One sad side-effect of Utah County’s recent growth is that, as demand for housing rises sharply while supply lags behind it, average home prices are rising at about 10% per year, which is significantly higher than inflation. These trends may please some current homeowners who are seeing their assets rise in relative value, but it is also rendering local housing significantly less affordable for new homebuyers and/or renters, especially as wages remain stagnant.

In a healthy free-market economy, whenever demand for something (such as low-cost housing) rises, suppliers normally rush to satisfy that demand. If that’s not happening, then it suggests that there’s some sort of problem, which is usually political.

So, what is Provo’s city government doing to exacerbate such problems?

Provo’s city government already imposes limits on how many people can rent rooms together at a given residence. And its Vision 2030 asserts that Provo has “too many” renters and not enough homeowners and, as such, it proposes to restrict rental housing within Provo city limits while essentially redistributing Provo’s renters to other parts of Utah County. Such policies, which artificially restrict the supply of rental housing within Provo, raise everyone’s rent.

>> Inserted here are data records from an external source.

Calculated properties

| Formula | Theory | Remark | Calculated energy gap excluding band tails [eV] |
|---|---|---|---|
| a-Ge32Sb20S48 (at.%) | hybrid DFT (HSE06) | a learned potential made the glass | 1.838 |
| a-Ga15Ge37Sb6S42 (at.%) | hybrid DFT (HSE06) | a learned potential made the glass | 1.802 |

BaPtAuAsSb [P4/nmm, tetragonal] by PET-OMat-S (machine-learned potential) => highest Gamma-point phonon wavenumber of the calculated cell 178.5 cm^-1
Cs2ScCoBr6 [P-3m1, trigonal], point defect Va_Cs⁰, 30-atom cell by PBEsol => cell spin magnetic moment 7 Bohr magnetons, highest spin magnetic moment among all atomic sites 2.042 Bohr magnetons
Within DFT-HSE06, Hf1 Pd8 in No. 139 is found to have a calculated band gap of 0.00 eV. Within DFT-HSE06, Fe1 Pd1 Se4 in No. 14 (remark: doubtful) is found to have a calculated band gap of 0.33 eV. Within DFT-HSE06, Pb2Sc2O5 in P4/mmm is found to have a calculated band gap of 1.75 eV. Within CAM-B3LYP, Tl2CuAuI6 in I4/mmm (on the lattice of Cs2CuAuI6) is found to have a calculated band gap of 3.82 eV. Cu3 Ti2 in No. 139 (biaxial ε_∥ = +0.5%, (001) plane) was studied in DFT-HSE06, where its calculated band gap equals 0.00 eV. Pd6 Sb1 Ta1 in No. 123 was studied in HSE12s, where its calculated band gap equals 0.00 eV. Ru1 Ti3 Zn2 in No. 139 (56% unlike-species pairs, I4/mmm ordering) was studied in DFT-PBEsol, where its calculated band gap equals 0.00 eV. Within DFT-PBEsol, Cu2 S1 Te1 in No. 160 is found to have a calculated band gap of 0.00 eV. AlGa3P2As2 in Cm (at 2 GPa) was studied in DFT (LDA) (remark: doubtful: the result may owe much to the strain of another method's geometry), where its calculated band gap equals 1.21 eV. Within GW (G0W0 from r2SCAN), CsCaI3 (caesium calcium iodide) in No. 63 (using the CsPbI3 cell parameters) is found to have a calculated band gap of 6.12 eV. Within DFT-HSE06, Cd1 Te2 Zn1 in No. 33 (uniaxial strain ∥ [001]: -1.2%) is found to have a calculated band gap of 1.91 eV. A sheet of SnSeTe was studied in DFT-HSE06 (remark: doubtful: the gap is so narrow that the bands may be crossed or inverted), where its calculated band gap equals 0.13 eV. Cd2 Hg1 Mg2 Te5 in No. 8 was studied in DFT (LDA), where its calculated band gap equals 0.90 eV. LaTeO in Cmce (+1.5% biaxial strain in the (001) plane) was studied in mBEEF, where its calculated band gap equals 0.00 eV. Within GW (G0W0 from r2SCAN), Pb2Cd3SeTe4 in Cm is found to have a calculated band gap of 1.71 eV. Ba4 Li1 O12 Ta3 in No. 229 was studied in evGW@r2SCAN, where its calculated band gap equals 5.20 eV.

TlSe-type InS2Tl, +3% shear strain between [001] and [100] | GW (G0W0@PBEsol) | calculated smallest direct gap: 1.641 eV [measured: unstrained InS2Tl (monoclinic layered, C2/c): smallest direct gap 2.28 eV (300 K, optical measurements)]
trigonal CdSe2Zn (P3m1, no. 156) | WC | calculated smallest direct gap: 0.609 eV [measured: CdSe2Zn (alloy, F-43m): band gap 2.1 eV (experimental value quoted from Adachi's 2009 compilation)]
monoclinic AlAs2Ga3In4P6 (Pm, no. 6), -2.4% biaxial strain in the (001) plane | WC (remark: doubtful: the gap is so narrow that the bands may be crossed or inverted) | calculated smallest direct gap: 0.081 eV
InGaAlP3 (Cm), at 1 GPa | HSE06@PBE | calculated smallest direct gap: 2.345 eV
TiO2 (P42/nmc) | r2SCAN meta-GGA | calculated smallest direct gap: 2.969 eV [measured: TiO2 (anatase, I41/amd): smallest direct gap 3.98 eV (experiment quoted from earlier work)]
tetragonal CdLi2P2Zn (P-4m2, no. 115), +1% uniaxial strain along [100] | HSE06@PBE | calculated smallest direct gap: 1.688 eV
trigonal HgS2Zn (P3m1, no. 156) | HSE06 hybrid DFT | calculated smallest direct gap: 1.369 eV
orthorhombic Hf2KO6Sc (Amm2, no. 38) | DFT (PBE) | calculated smallest direct gap: 3.576 eV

First-principles data

formula & space group & system & functional & remark & result \\
\hline
Ag5Cu2 & I4/mmm & - & PBEsol & - & lowest ω$_{opt}$(Γ) (< 0 if imaginary) 58.86 cm⁻¹ \\
Cr4Mo3 & C2/m & - & M06-SX & - & theoretical bandgap 0.00 eV \\
Au$_{3}$Ge & No. 59 & - & PBEsol & - & N(E) within ~0.4 eV of E$_{F}$ 0.274 states/eV per atom \\
In3P2Sb & I4/mmm & at 3 GPa & vdW-DF2 & - & volume 26.1 Å^3/atom \\
MgZn5Se2Te4 & P3m1 & +1.5% uniaxial strain along [1-100] & PET-OMat-S (machine-learned potential) & - & ΔE vs. the undeformed cell 1.107 meV/atom; uniaxial stress (+ tensile, − compressive) 0.824 GPa \\
VCuRb$_{2}$Cl$_{6}$ & No. 164 & - & r2SCAN & doubtful & net magnetic moment μ 0.20 μB per atom \\
Ru4Co3 & I4/mmm & - & PBEsol & - & N(E) within ~0.2 eV of E$_{F}$ 1.263 states/eV per atom; spin polarization P close to the Fermi level -7.10 %; largest local spin magnetic moment μ$_{spin}$ 1.256 μB \\
TaZrTiSe$_{6}$ & No. 156 & biaxial ε$_{∥}$ = -3%, (0001) plane & LDA & - & N(E) within ~0.2 eV of E$_{F}$ 0.405 states/eV per atom \\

First-principles data

Crystal  Symmetry  Case  Method  Energy relative to the unstrained cell [meV/atom]  Mean in-plane stress, positive in tension [GPa]
Mg3N2  P63/mmc  +3% biaxial strain in the (0001) plane, other dimensions held  PBEsol  19.44  7.785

Within the last ten years, Provo city council members have also discussed enhancing zoning restrictions by adding form-based code to regulate not only the inward function but also the outward appearance of new buildings. And, at Vision 2030 meeting in 2016, they even entertained the possibility of mandatory city-regulated landscaping for every residence. Such restrictions impede the supply of new housing (whether to rent or to own) while needlessly rendering it more costly.

Moreover, Provo’s city code does not currently accommodate “tiny homes,” which are currently growing in popularity as some Americans seek simpler less-expensive housing in order to spend their earnings on other pursuits.

And what is Provo’s government doing to alleviate such problems?

Provo’s current “solutions” mostly center around increased political intervention into the marketplace through taxes, regulations, subsidies, partnerships, et cetera, to finagle the market into producing more of the sort of housing that its other policies are inhibiting from being built. Such public-sector solutions are normally both less efficient and more costly than their private-sector alternatives, and they tend to yield either mixed or even counterproductive results.

Rather than pursue a slow step-by-step course toward a state-run economy, we should instead advocate for genuinely-free markets, in which people’s rights to both property and contract are respected rather than usurped. If you agree, then please voice such opinions to our local politicians while they are now actively considering what policies to pursue to render local housing more affordable.